Tuesday, October 7, 2008

Swinging in the dark

Tonight I went for a walk with my dog to swing on the rope-swing atop Albany Hill. I watched the lights of the Golden Gate Bridge vanish and reappear from behind the Eucalyptus trees, and looked up at the crescent moon and the stars, sensing the cool air on my face, a little dizzy as I spun slowly around. I felt rather lonely after having dinner with a new friend, another conversation cut short by my skepticism.

You are a theoretical physicist who wants to find that everything is made from different arrangements of one or maybe four kinds of stuff, not hundreds. This is the dream of physics that again and again proves either wrong or mired in complexity. I wish I had touched your tattoo, in the design of an atom, binding you to your chosen path. I wish I had let you know how I felt touched by your dream. I wish I was better at making connections than breaking them.

We are perhaps all bound together like the particles in an atom but can never can fully bridge the gap between us because of some stronger force, experiencing at best slippery moments of connection that jostle us against each other like flotsam and jetsam in a stream. Little moments of coming together like stars in a lifetime of darkness, that make us imagine what it would be like to be a stream of light intertwining with another stream, a web of light glowing across the night sky.

Maybe I shouldn't have mentioned that in High School I had a crush on my physics tutor, who was a post-doc theoretical physicist at the time and then ended up going back to his family business, running a sweatshop for cheap clothes. You and he came from the same island. I love islands, the proximity of the sea, the beaches, the sense of being constantly on the edge.

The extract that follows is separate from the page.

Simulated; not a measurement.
{"formula": "Rb2AgAu3I8", "space_group": "C2/c", "property": "band gap under pressure", "method": {"name": "r²SCAN+rVV10, from cells of slightly less and more volume with the shape and atoms relaxed, at 0 K", "program": "dft", "known_error": "In our tests of r²SCAN on nine mostly stiff crystals without moments, the gap's dE/d ln V was on average 1.0 eV from the measured one and its dE/dP 7 meV per GPa, though a soft crystal's error per GPa can be many times that."}, "notes": ["The slopes leave out spin–orbit coupling, which can change them.", "The remaining notes are on the crystal's structure and ground state.", "r²SCAN+rVV10 puts Cu's and Ag's filled d levels too high, so such a compound's gap is typically 1 to 2 eV too narrow, and can close."], "caution": "Some of these results are doubtful; see the notes after them.", "structure": {"cell": {"a": 13.235, "b": 7.531, "c": 20.79, "beta": 102.23}, "sites": [["Rb", "8f", 0.2063, 0.4729, 0.0932], ["Ag", "4e", 0, 0.9726, 0.25], ["Au", "4a", 0, 0, 0], ["Au", "8f", 0.0959, 0.4984, 0.3015], ["I", "8f", 0.0292, 0.2257, 0.3563], ["I", "8f", 0.049, 0.2805, 0.9342], ["I", "8f", 0.1774, 0.2399, 0.7486], ["I", "8f", 0.196, 0.0322, 0.5654]], "relaxed_in": "r²SCAN+rVV10", "starting_structure": "a measured one from the Crystallography Open Database"}, "values": {"gap_slope_with_pressure_meV_per_GPa": -94.3, "gap_slope_with_log_volume_eV": 1.54, "least_direct_gap_slope_with_log_volume_eV": null, "hydrostatic_bulk_modulus_GPa": 16.3}, "ground_state": {"method": "r²SCAN+rVV10", "program": "dft", "energy_above_hull_meV_per_atom": 0, "band_gap_eV": 0.77, "band_gap_with_spin_orbit_eV": 0.72, "magnetic_order": "none"}, "notes_on_the_results": {"notes": ["With 2% less and more volume (steps of 0.02 in ln V), and the shape and atoms relaxed, the pressure changes by +0.35 and −0.31 GPa, which is a bulk modulus of 16.3 GPa. Each 1% of volume changes a by 0.36%, b by 0.24% and c by 0.40%, and the angles too.", "The r²SCAN+rVV10 gap changes by −35 meV when squeezed and by +27 meV when stretched, so dE/d ln V is 1.54 eV and dE/dP is −94.3 meV per GPa.", "The least direct gap changes by −35 meV when squeezed and by +27 meV when stretched. Those make no single slope. The squeezed side alone gives a dE/d ln V of 1.77 eV and the stretched side 1.36, and neither counts as a result."]}, "run_times": {"this_property": ["r²SCAN+rVV10 relaxation in a fixed cell, 7 runs (28 atoms, 50 k-points): from 75 s (3 steps) to 2.9 min (5 steps) on 16 vCPUs (Intel Xeon), summing to 14 min.", "r²SCAN+rVV10 single point with band energies, 3 runs (28 atoms, bands at 27 k-points): from 48 s (30 k-points) to 85 s (24 k-points) on 16 vCPUs (Intel Xeon), summing to 3.5 min.", "Together these used 4.6 vCPU-hours."]}}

We are the stuff that dreams are made of. We are as clay in the hand of the maker, at his whim to broaden and at his whim to shorten. The best we can do is hold on to each other.

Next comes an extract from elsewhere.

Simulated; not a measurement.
{"formula": "La3Tc2O10", "space_group": "C2/m", "property": "electric field gradients and quadrupole couplings", "method": {"name": "r²SCAN", "program": "dft", "known_error": "In our tests on 74 crystals, none a known magnet or with a U, 83 quadrupole couplings lay typically 10% from the measured ones, but small ones can be far off, and in four salts with nearly degenerate d orbitals Fe's Mössbauer splittings were mostly 1.6 to 3 times too large."}, "notes": ["The gradients are for atoms at rest. Vzz is the tensor's principal value of largest size. A coupling is the size of eQVzz/h, for the isotope's tabulated quadrupole moment Q (Stone, IAEA, INDC(NDS)-0833, 2021). A site's number counts its element's sites in the structure's order.", "The gradients are those of the magnetic state, whose order, uneven filling of the orbitals or slight distortion can give a site a gradient or an asymmetry that the structure's symmetry forbids. Where it makes a site's atoms differ, the largest is given. An NQR line leaves out the hyperfine field of that order, which would split it.", "The remaining notes are on the crystal's structure and ground state.", "r²SCAN can choose the wrong magnetic order, or give one to a crystal that really has none."], "caution": "Some of these results are doubtful; see the notes after them.", "structure": {"cell": {"a": 7.859, "b": 7.801, "c": 7.14, "beta": 114.8}, "sites": [["La", "2a", 0, 0, 0], ["La", "4h", 0, 0.2586, 0.5], ["Tc", "4i", 0.3638, 0, 0.8274], ["O", "4i", 0.0953, 0, 0.7198], ["O", "4i", 0.3249, 0, 0.5261], ["O", "4i", 0.3532, 0, 0.0928], ["O", "8j", 0.1287, 0.2665, 0.2112]], "relaxed_in": "r²SCAN", "starting_structure": "a guess, made by putting other elements into another crystal's structure, and relaxing or resizing it with learned potentials"}, "values": {"sites": {"La1": {"Vzz_1e21_V_per_m2": -12.3, "asymmetry": 0.78, "Vzz_axis": "towards a neighbouring O", "isotope": "139La", "quadrupole_coupling_size_MHz": 61.2, "highest_NQR_line_MHz": 12.3}, "La2": {"Vzz_1e21_V_per_m2": -21.7, "asymmetry": 0.64, "Vzz_axis": "along b", "isotope": "139La", "quadrupole_coupling_size_MHz": 108, "highest_NQR_line_MHz": 22.2}, "Tc": {"Vzz_1e21_V_per_m2": 5.51, "asymmetry": 0.29, "isotope": "99Tc", "quadrupole_coupling_size_MHz": 17.2, "highest_NQR_line_MHz": 2.84}, "O1": {"Vzz_1e21_V_per_m2": -5.31, "asymmetry": 0.95, "isotope": "17O", "quadrupole_coupling_size_MHz": 3.29, "highest_NQR_line_MHz": 0.876}, "O2": {"Vzz_1e21_V_per_m2": 6.19, "asymmetry": 0.12, "isotope": "17O", "quadrupole_coupling_size_MHz": 3.83, "highest_NQR_line_MHz": 1.15}, "O3": {"Vzz_1e21_V_per_m2": -4.0, "asymmetry": 0.81, "isotope": "17O", "quadrupole_coupling_size_MHz": 2.48, "highest_NQR_line_MHz": 0.676}, "O4": {"Vzz_1e21_V_per_m2": 4.06, "asymmetry": 0.62, "isotope": "17O", "quadrupole_coupling_size_MHz": 2.51, "highest_NQR_line_MHz": 0.708}}}, "ground_state": {"method": "r²SCAN", "program": "dft", "energy_above_hull_meV_per_atom": 3, "magnetic_order": "antiferromagnetic"}, "notes_on_the_results": {"notes": ["Where the asymmetry is near 1, Vzz's sign and axis say little.", "The remaining notes are on the crystal's structure and ground state.", "In r²SCAN, a gap as narrow as this crystal's is often half the real one, or less."]}, "run_times": {"this_property": ["r²SCAN single point with electric field gradients (30 atoms, 96 k-points, spin-polarised): 2.3 min on 16 vCPUs (Intel Xeon)."]}}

Last summer, I e-mailed a friend about how I had met an old man on the hill. He wanted to talk and tell me his story. I listened for a while, then my phone rang, and he said 'in my day we came up here to be alone. Now you carry your friends in your pocket.' I made my excuses and left, feeling bad afterwards that I could have made a real connection with this man but instead I was drawn back to the humdrum of everyday dreams. The story helped me reconnect with my friend at the time, but now we are losing touch.

Now I feel lost. I am trying to focus on real connections, unmediated by electronics. I was so happy when, walking back from the hill, a friend returned a call on my cellphone. But e-mail was swallowing up too much of my time. Who knows if blogging will be any better? Teaching 6th graders about the Day of Atonement, some kids were bragging about how long they had fasted. I asked why we fast, and they didn't really know. To torture the soul, I explained. Then I said that I plan to have a cellphone fast as well, and their eyes goggled. I couldn't do that, they all said.

Although some had said they believe in the story of creation, only one knew how to retell it and that she learned elsewhere. None of those who believed in evolution could retell that tale. We live in an era of soundbites and tags, all we have to do is remember some key words and we can look it up on the internet. But we are creatures of connection, and we feel lost without our internal narratives. No wonder we reach out all the time for the most tenuous of links.